One workaround if you wish to skip erroneous rows:
First read in the file only separating according to new rows by using sep="\n"
then count the number of separators for each row and filter for the correct # of separators then collapse
the data and separate according to the true column separator. see example below.
example data:
require(data.table)
wrong <- fread("
var1|var2|var3|var4
a|1|10|TRUE
b|2|10|FALSE
c|3|10FALSE # note the missing separator between 10 and FALSE.
d|4|10|TRUE
e|5|10|TRUE",sep="\n")
count number of strings:
The are a number of ways to do this, see stringr
's ?str_count
for one:
wrong[,n_seps := str_count(wrong[[1]],fixed("|"))] # see below for explanation.
Or with some simplifying assumptions via an rcpp
analogue:
If the separator is a single character (which it usually is) then I have found the simple function below to be most efficient.
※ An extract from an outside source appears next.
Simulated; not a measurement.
{"formula": "Sr6Sb2AsP", "space_group": "P2_1/c", "property": "Mössbauer parameters", "of": {"nucleus": "121Sb"}, "method": {"name": "r²SCAN+rVV10", "program": "dft", "known_error": "In our tests its isomer shifts missed 16 measured ones by 0.5 mm/s on average, and its quadrupole couplings missed 83 measured ones of various elements, three of them Sb's, by 10% in the median."}, "notes": ["The parameters are for atoms at rest. Velocities are for the γ ray of 37.13 keV. The coupling is eQVzz, for the ground level's tabulated quadrupole moment Q of −543 mb (Stone, IAEA, INDC(NDS)-0833, 2021).", "The isomer shift is against InSb, from the density at the nucleus by a straight line that is fitted to the measured shifts of 16 sites. In our tests that line put InSb itself at +0.47 mm/s, and not at zero. How well it ranks similar crystals hasn't been tested.", "Spin–orbit coupling is left out, which can move the gradients at and beside Sb. In our tests it moved some heavy elements' by next to nothing, and Bi's in Bi₂Se₃ by over half.", "The remaining notes are on the crystal's structure and ground state.", "The gap in r²SCAN+rVV10 is typically 20 to 30% too narrow, by our tests."], "structure": {"cell": {"a": 7.85, "b": 8.362, "c": 13.678, "beta": 125}, "sites": [["Sr", "4e", 0.1308, 0.1908, 0.4391], ["Sr", "4e", 0.2513, 0.6953, 0.4381], ["Sr", "4e", 0.3758, 0.0548, 0.2524], ["Sb", "4e", 0.227, 0.074, 0.7498], ["As", "2a", 0, 0, 0], ["P", "2d", 0.5, 0, 0.5]], "relaxed_in": "r²SCAN+rVV10", "starting_structure": "a calculated one from the Alexandria database"}, "values": {"sites": {"Sb": {"isomer_shift_mm_per_s": 1.17, "quadrupole_coupling_mm_per_s": 2.28, "Vzz_1e21_V_per_m2": -5.19, "asymmetry": 0.38, "Vzz_axis": "at 19° to its shortest bond (to Sr)"}}}, "ground_state": {"method": "r²SCAN+rVV10", "program": "dft", "energy_above_hull_meV_per_atom": 10, "magnetic_order": "none"}, "notes_on_the_results": {"notes": ["By Löwdin's projections, Sb's valence shell holds 1.51 s and 4.07 p electrons, of which the p orbital along the axis of Vzz holds 1.37 electrons, and the two across it 1.35 each on average. These counts move charge from anions to cations, so they compare only between sites with like neighbours, and to about 0.03 electron. In our tests an imbalance of under 0.2 electron followed the gradient poorly. In a few test crystals an s electron was worth about −19 mm/s of shift, and a p electron +1."]}, "run_times": {"this_property": ["r²SCAN+rVV10 single point with electric field gradients (20 atoms, 60 k-points): 20 s on 16 vCPUs (AMD EPYC).", "r²SCAN+rVV10 single point (20 atoms, 60 k-points): 37 s on 16 vCPUs (AMD EPYC).", "Together these used 15 vCPU-minutes."]}}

It is written is c++
and exported to R
via the Rcpp
package's sourceCpp()
workhorse.
in a seperate "helpers.cpp" file
#include <Rcpp.h>
#include <algorithm>
#include <string>
using namespace Rcpp;
using namespace std;
// [[Rcpp::export]]
NumericVector v_str_count_cpp(CharacterVector x, char y) {
int n = x.size();
NumericVector out(n);
for(int i = 0; i < n; ++i) {
out[i] = std::count(x[i].begin(), x[i].end(), y);
}
return out;
}
New column with counts:
We then apply the function to count the number of occurences of |
for each row and return the results
in a new column called n_seps
.
wrong[,n_seps := apply(wrong,1,v_str_count_cpp,"|")]
Now wrong
looks like:
> wrong
var1|var2|var3|var4 n_seps
1: a|1|10|TRUE 3
2: b|2|10|FALSE 3
3: c|3|10FALSE 2
4: d|4|10|TRUE 3
5: e|5|10|TRUE 3
now filter for the nice rows and collapse it back:
collapsed <- paste0( wrong[n_seps == 3][[1]], collapse = "\n" )
and lastly read it back with the proper separator:
correct <- fread(collapsed,sep="|")
which looks like:
> correct
V1 V2 V3 V4
1: a 1 10 TRUE
2: b 2 10 FALSE
3: d 4 10 TRUE
4: e 5 10 TRUE
Hope this helps.